I believe the human truth at work here is the limited speed with which a culture can change. Engineering cultures are far less willing to change than most others and this runs headlong into the rapid innovation in the field. I don't think it is any accident that the most rapid innovation is occurring in the open source marketplace. Open source is highly influenced by the commercial acceptance of new products. The wall between the development lab and the marketplace is virtually transparent there and the culture of business permeates open source and brings a dynamism that drives change. But even progressive cultures have a speed limit.
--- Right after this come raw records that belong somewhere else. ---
* Au (I4/mmm), (100) surface, 15.2 Å film: MACE-MPA-0 (machine-learned potential) surface energy γ 0.98 J/m^2; vs expt.: Au (Fm-3m): mean surface energy 1.39 J/m² (at melting point)
* Ba2RuNbO6 (P4/mmm), N_O center (next to 2 Nb), with 16.7% nitrogen: PBEsol (remark: doubtful) net spin magnetization integrated over the cell 1.147 μB, maximum site-projected spin moment 0.770 μB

At the DFT-PBE level, the (001) surface of Na4S4Sn (space group P-421c) (film 6.9 angstroms in thickness) shows an electron affinity of 3.43 eV.
At the DFT-PBEsol level, the (001) surface of γ-AlLiO2 (film 7.8 angstroms in thickness) shows an electron affinity of 2.56 eV.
First-principles data

crystal  symmetry  system  theory  remark  result
orthorhombic Ti2WSi6  C222  -  DFT (PBEsol)  -  formation energy -0.6 eV atom⁻¹
tetragonal CuSnO2  P4mm  2D sheet, 1-layer  PBE+D3  doubtful  mean density of states in a window of roughly ±0.2 eV centred on E_F 0.256 states/eV per atom
CdHgSSe  P3m1  (11-20) surface, 8.4 Å film  DFT-LDA  -  ionization energy 5.9 eV
trigonal HgZnSeTe  P3m1  -  DFT (PBEsol)  -  shear modulus (VRH average) 18.17 GPa; Young's modulus (Voigt–Reuss–Hill average) 48.71 GPa; C11 74.96 GPa; C12 40.60 GPa; C13 33.27 GPa; C33 95.81 GPa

Q: What does PBE give for 4H-silicon carbide (-2.4% biaxial strain in the (0001) plane, other dimensions held)?
A: The energy relative to the unstrained cell is 23.73 meV/atom and the mean in-plane stress, positive in tension is -15.79 GPa.

Task: estimate the MACE-MPA-0+D3(BJ) (machine-learned potential) result for orthorhombic potassium bismuth sulfide (No. 74).
Answer: energy relative to the R-3m order 117.1 meV/atom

monoclinic FeNi<sub>2</sub>Te<sub>2</sub> in P2<sub>1</sub>/m, #11 / r²SCAN / states at Fermi level with spin-orbit coupling: 0.45 per eV per atom
MgPt2 in Pnma / r²SCAN / states at Fermi level with spin-orbit coupling: 0.45 per eV per atom / cohesive energy with spin-orbit coupling: 4.67 eV/atom
tetragonal CuPt<sub>4</sub>Ca<sub>2</sub>Sb<sub>3</sub> in P-4m2, #115 / r²SCAN / states at Fermi level with spin-orbit coupling: 0.40 per eV per atom
cubic AgIrY<sub>2</sub> in Fm-3m, #225 / r²SCAN / states at Fermi level with spin-orbit coupling: 0.52 per eV per atom
orthorhombic SnIn<sub>2</sub>AgBa in Imm2, #44 / r²SCAN / states at Fermi level with spin-orbit coupling: 0.28 per eV per atom
IrPtB in P21/m / r²SCAN / states at Fermi level with spin-orbit coupling: 0.40 per eV per atom / cohesive energy with spin-orbit coupling: 6.09 eV/atom
orthorhombic Co<sub>3</sub>YbP<sub>2</sub> in Pmmn, #59 / r²SCAN / states at Fermi level with spin-orbit coupling: 1.04 per eV per atom
monoclinic Pt<sub>6</sub>CoMn in C2/m, #12 / r²SCAN / states at Fermi level with spin-orbit coupling: 0.90 per eV per atom / cohesive energy with spin-orbit coupling: 5.09 eV/atom
rhombohedral AcZn<sub>3</sub>Rb<sub>2</sub>F<sub>12</sub> in R-3m, #166 / r²SCAN / states at Fermi level with spin-orbit coupling: 0.45 per eV per atom
monoclinic Sr<sub>4</sub>GeSb in C2/c, #15 / r²SCAN / states at Fermi level with spin-orbit coupling: 0.19 per eV per atom
CoBiSb in Pmn21 / r²SCAN / states at Fermi level with spin-orbit coupling: 0.33 per eV per atom
monoclinic VMnTe<sub>4</sub> in P2/m, #10 / r2SCAN+rVV10 / states at Fermi level with spin-orbit coupling: 0.35 per eV per atom
Sc6AlBi2 in P-62m / r²SCAN / states at Fermi level with spin-orbit coupling: 0.69 per eV per atom
orthorhombic La<sub>5</sub>Si<sub>2</sub>Sb<sub>2</sub> in Cmce, #64 / r2SCAN+rVV10 / states at Fermi level with spin-orbit coupling: 0.66 per eV per atom
tetragonal Al<sub>4</sub>AgPt<sub>3</sub>La<sub>2</sub> in P-4m2, #115 / r²SCAN / states at Fermi level with spin-orbit coupling: 0.63 per eV per atom
UEuTe₄ in Imm2 / r2SCAN+rVV10 / states at Fermi level with spin-orbit coupling: 1.05 per eV per atom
First-principles data

Q: What does BLYP give for LiFeF₆ in P312, #149?
A: The magnetic moment is 0.38 μ_B/atom.

Q: What does r²SCAN give for VFeRhPt in Pmmm (+1% uniaxial strain along [001]) (remark: doubtful)?
A: The magnetic moment is 0.42 μ_B/atom.

Q: What does HISS give for LaCo3Pd2 in Cmmm (-3% uniaxial strain along [010], other dimensions held)?
A: The magnetic moment is 0.95 μ_B/atom.

Task: estimate the r2SCAN+SOC result for B2 NiMn in Pm3̄m, #221 (under uniaxial strain of +1.5% in the [111] direction).
Answer: magnetic moment 2.41 μ_B/atom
First-principles data

| Formula | Space group | Case | Theory | Remark | Result | lab value |
|---|---|---|---|---|---|---|
| VMo3N4 | P-3m1, no. 164 | under biaxial strain of +1% in the (0001) plane | DFT-r2SCAN | - | average DOS within approximately ±0.2 eV of the Fermi level 0.410 states/eV per atom; E(ε) − E(0) 4.003 meV/atom; mean biaxial stress (tension positive) 6.787 GPa | - |
| VAu4 | I4/m | -2.4% biaxial strain in the (110) plane | DFT-PBE | - | volume 16.9 Å³ per atom | - |
| ZrPtSi | F-43m | - | optB88-vdW | - | bulk elastic modulus 154 GPa | - |
| cubic calcium fluoride | - | - | SevenNet-0 (machine-learned potential) | - | bulk elastic modulus 74 GPa | bulk modulus 81 GPa (fluorite) |
| germanium selenide | P6_3mc, no. 186 | - | r2SCAN+rVV10 | doubtful: it includes the strain energy of another functional's geometry | E − E(Pnma) 196.8 meV/atom | - |
| Hf3Mo3Sn2 | R32, no. 155 | under biaxial strain of +2.4% in the (11-20) plane | DFT-r2SCAN | - | volume 19.1 Å³ per atom | - |
| MgIn2As2 | R-3m | - | PET-MAD-S 1.6 (machine-learned potential) | - | lowest zone-center optical phonon frequency (negative if imaginary) 57.42 cm-1 | - |
| MgAg4Cd2Sn | R-3m, no. 166 | - | DFT-PBE | - | E_f -0.07 eV per atom | - |
| Ir2B3 | C2/m, no. 12 | uniaxial [001] strain of +1.5% | DFT-PBE | - | average DOS within approximately ±0.2 eV of the Fermi level 0.315 states/eV per atom | - |
| Sr3Mg3N4 | P2/m, no. 10 | - | DFT-PBE | - | mean radius of the first coordination shell around the strontium site 2.790 angstrom | - |
| ScFeCl6 | - | atomically thin sheet | DFT-PBE | doubtful | hole effective mass (harmonic mean over directions) 4.464 m0 | - |
| Cu3CoNi2P3 | Amm2, no. 38 | - | DFT-PBE | - | Fermi-level density of states 0.523 states/eV per atom | - |
| Pb2SbNbO6 | Pmm2 | - | DFT-HSE06 | - | calculated energy gap 1.29 eV | - |
| KPtFeF5 | Imma, no. 74 | - | PBE+U | - | a 6.432 angstrom; cell length b 7.438 angstrom; length of lattice vector c 10.85 angstrom | - |
| Pb2ZrNbO6 | I4mm, no. 107 | - | LAK | - | volume 14.7 Å³ per atom | - |
| GeSc2Se2Te2 | I-4m2, no. 119 | - | DFT (LDA) | - | volume 24.4 Å³ per atom | - |
| W2Se3Te | P-3m1 | - | rSCAN | doubtful: it includes the strain energy of another functional's geometry | ΔE relative to the P3m1 ordered structure (6% unlike pairs) 1.156 meV/atom | - |
| MnSnSe3 | R3, no. 146 | - | DFT-HSE06 | - | calculated energy gap 0.00 eV | - |
| Nb3VSe8 | P3m1, no. 156 | - | DFT-r2SCAN | - | average DOS within approximately ±0.4 eV of the Fermi level 0.525 states/eV per atom; spin polarization around the Fermi energy -3.87 %; maximum local spin moment 1.099 Bohr magnetons | - |
| BaSrRu2O6 | Imm2 | - | AM05 | - | total magnetic moment per atom 0.32 μ_B/atom | - |
| zinc silicon nitride | R-3m, no. 166 | under biaxial strain of -1% in the (0001) plane | DFT-PBE | - | ε(0) 50.2 | - |
| tetragonal strontium nickel tungstate | - | - | DFT-r2SCAN | - | maximum local spin moment 1.690 Bohr magnetons | ordered moment 1.9 μB (tetragonal B-site ordered double perovskite, for Ni, 1.5 K, neutron powder diffraction) |
| GeBiSbTe4 | C2/m, no. 12 | under biaxial strain of +1% in the (001) plane | DFT-PBE | doubtful: the average over energy may be far from the value at the Fermi level itself, and can even change the other way | average DOS within approximately ±0.4 eV of the Fermi level 0.436 states/eV per atom | - |
| Cs6OBr4 | R-3c | +1.6% biaxial strain in the (0001) plane | DFT-PBE | - | calculated minimum direct energy gap 1.831 eV | - |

{"formula": "MgMo2O4", "sg": "#227", "xc": "r²SCAN+DMFT on the frontier bands at 600 K, paramagnetic", "paramagnetic band gap from DMFT on the frontier bands [eV]": 2.52, "lasting local magnetic moment from dynamical mean-field theory for the frontier bands [μB]": 2.9}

Formula  Space group  Method  Bulk modulus B0 [GPa]
CrReOF₅·4H₂O  P2₁  r2SCAN+U+rVV10  40
CoTeO₄  P2₁/c  r²SCAN  167
Zr₅NbC₆  C2/m  r²SCAN  244
Cs₂LiVO₄  Cmc2₁  r2SCAN+rVV10  38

First-principles data

* a shorted capacitor of polar (Pca21) Hf0.5Zr0.5O2 (001) between Mo(110) electrodes, 8 cation planes thick, ordered alloy, bcc Mo strained to fit the film, abrupt single-domain model, polarization counted from cubic fluorite, with 1/2 H added for each outermost cation at its top interface: r²SCAN+rVV10 (remark: not checked against measurements) difference between the polarities in the two interfaces' mean electron barrier (polarized up minus down) 0.27 eV, energy difference between the polarities (polarized up minus down) -0.20 J/m², voltage on the top electrode that makes both polarities equally stable (to first order) 0.18 V
* short-circuited W(110)/Hf0.5Zr0.5O2(001)/W(110) capacitor with a polar Pca2_1 film, bcc W strained to fit an ordered-alloy film of 8 cation layers, sharp interfaces, single domain, P defined relative to cubic fluorite, additional H incorporated at the top-electrode interface (1/2 per outermost cation): r²SCAN+rVV10 (remark: not checked against measurements) difference between the polarities in the two interfaces' mean electron barrier (polarized up minus down) -0.20 eV, energy difference between the polarities (polarized up minus down) -0.13 J/m², voltage on the top electrode that makes both polarities equally stable (to first order) 0.11 V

Simulation summary

## W4Rh5Zn (#123), (101) facet, 8.2-Å-thick slab
AM05 results
remark: doubtful: it includes the strain energy of another functional's geometry
surface energy per unit area: 3.33 J/m²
Mo2S3 (space group P21/m), +2.4% biaxial strain in the (100) plane by PET-OMat-S (machine-learned potential) -> volume 17 Å³ per atom [expt.: unstrained Mo2S3 (P21/m): volume = 16.48 Å³/atom (diffraction)]
wurtzite GaN (space group P63mc) by HSE03 -> theoretical smallest direct gap 3.009 eV [expt.: band gap = 3.39 eV (2H, direct)]
NbMnLi<sub>2</sub>O<sub>4</sub> (space group Imma) by DFT (PBE) -> lattice constant a 5.869 Å, lattice constant b 6.156 Å, lattice constant c 8.958 Å, density 4.632 g/cm³, mean distance to the nearest neighbour 2.084 Å, shortest distance from O to its first shell of neighbours 2.012 Å
HfS<sub>2</sub> (space group P-3m1), with the lattice vectors of HfSe<sub>2</sub> by r²SCAN+rVV10 -> theoretical band gap 1.7 eV [expt.: unstrained HfS2 (P-3m1): band gap = 1.9 eV]
AlIn<sub>2</sub>NAs<sub>2</sub> (space group P3m1), P = 4.5 GPa by DFT (PBE) -> density of states within about 0.2 eV of the Fermi level 0.160 states/eV per atom
Pb3NiNb2O9 (space group Cm) by PBE+U -> largest spin moment on one atom 1.800 μB
CrSi<sub>2</sub> (space group I4/mmm) by DFT (PBEsol) -> elastic Debye temperature 858.3 K [expt.: CrSi2 (P6222): Debye temperature = 793 K (single crystal, from elastic constants, from the single-crystal elastic constants of Nakamura)]
Pb2CdSe3 (space group P-3m1) by DFT-LDA -> volume 25 Å³ per atom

Conservative cultures an even slower speed limit, one that sometimes approaches zero.

This finally brings me to what I see as shared between this movement toward more intelligent and helpful programming tools and the cultural movement toward same-sex marriage. Clearly for many Americans now, it is difficult for them to understand why a relationship built on sexual attraction, shared responsibility and a life-long commitment should be different for two members of the same sex than for two people of different sex. The bonds between reproduction and sex were severed decades ago and the pocketbook issues have nothing to do with any religious tenets. Yet for a majority of Americans today, gay marriage is simply a change they won't accept. I believe that change happens at different speeds for different peoples at different times. It is clear that at some point this will all be old news. But for the moment there is significant resistance to this change.

So too will the engineering culture begin to view programming languages as products which serve as the tools which help us build better software systems and not tests of manhood. The tools we use are not and should not be static but should be fluid objects that grow as our understanding of the tasks at hand grow. Rather than embracing an ethic that says that these tools will change with each new release. In time, it will be common for the tool to suggest improvements in the way we have coded something so as to take advantage of a new feature which we may not yet be familiar with. Is this a bad thing? Will it be wrong if we insist that it accept a deprecated syntax instead of recasting it into the new form? I don't think so but I suspect some contemporary software engineers will just feel they have gone over the hill when they are reduced to this diminished role as coder.

In a perfect world of research, I would propose a longitudinal study to look at the use of language and tools over the natural arc of a software engineer's career. That is clearly beyond the reach of my own research with the possible exception of doing in-depth interviews of senior software engineers of their recollections of the early part of their careers and comparing them to the current generation. Hmm, maybe that isn't too bad an idea.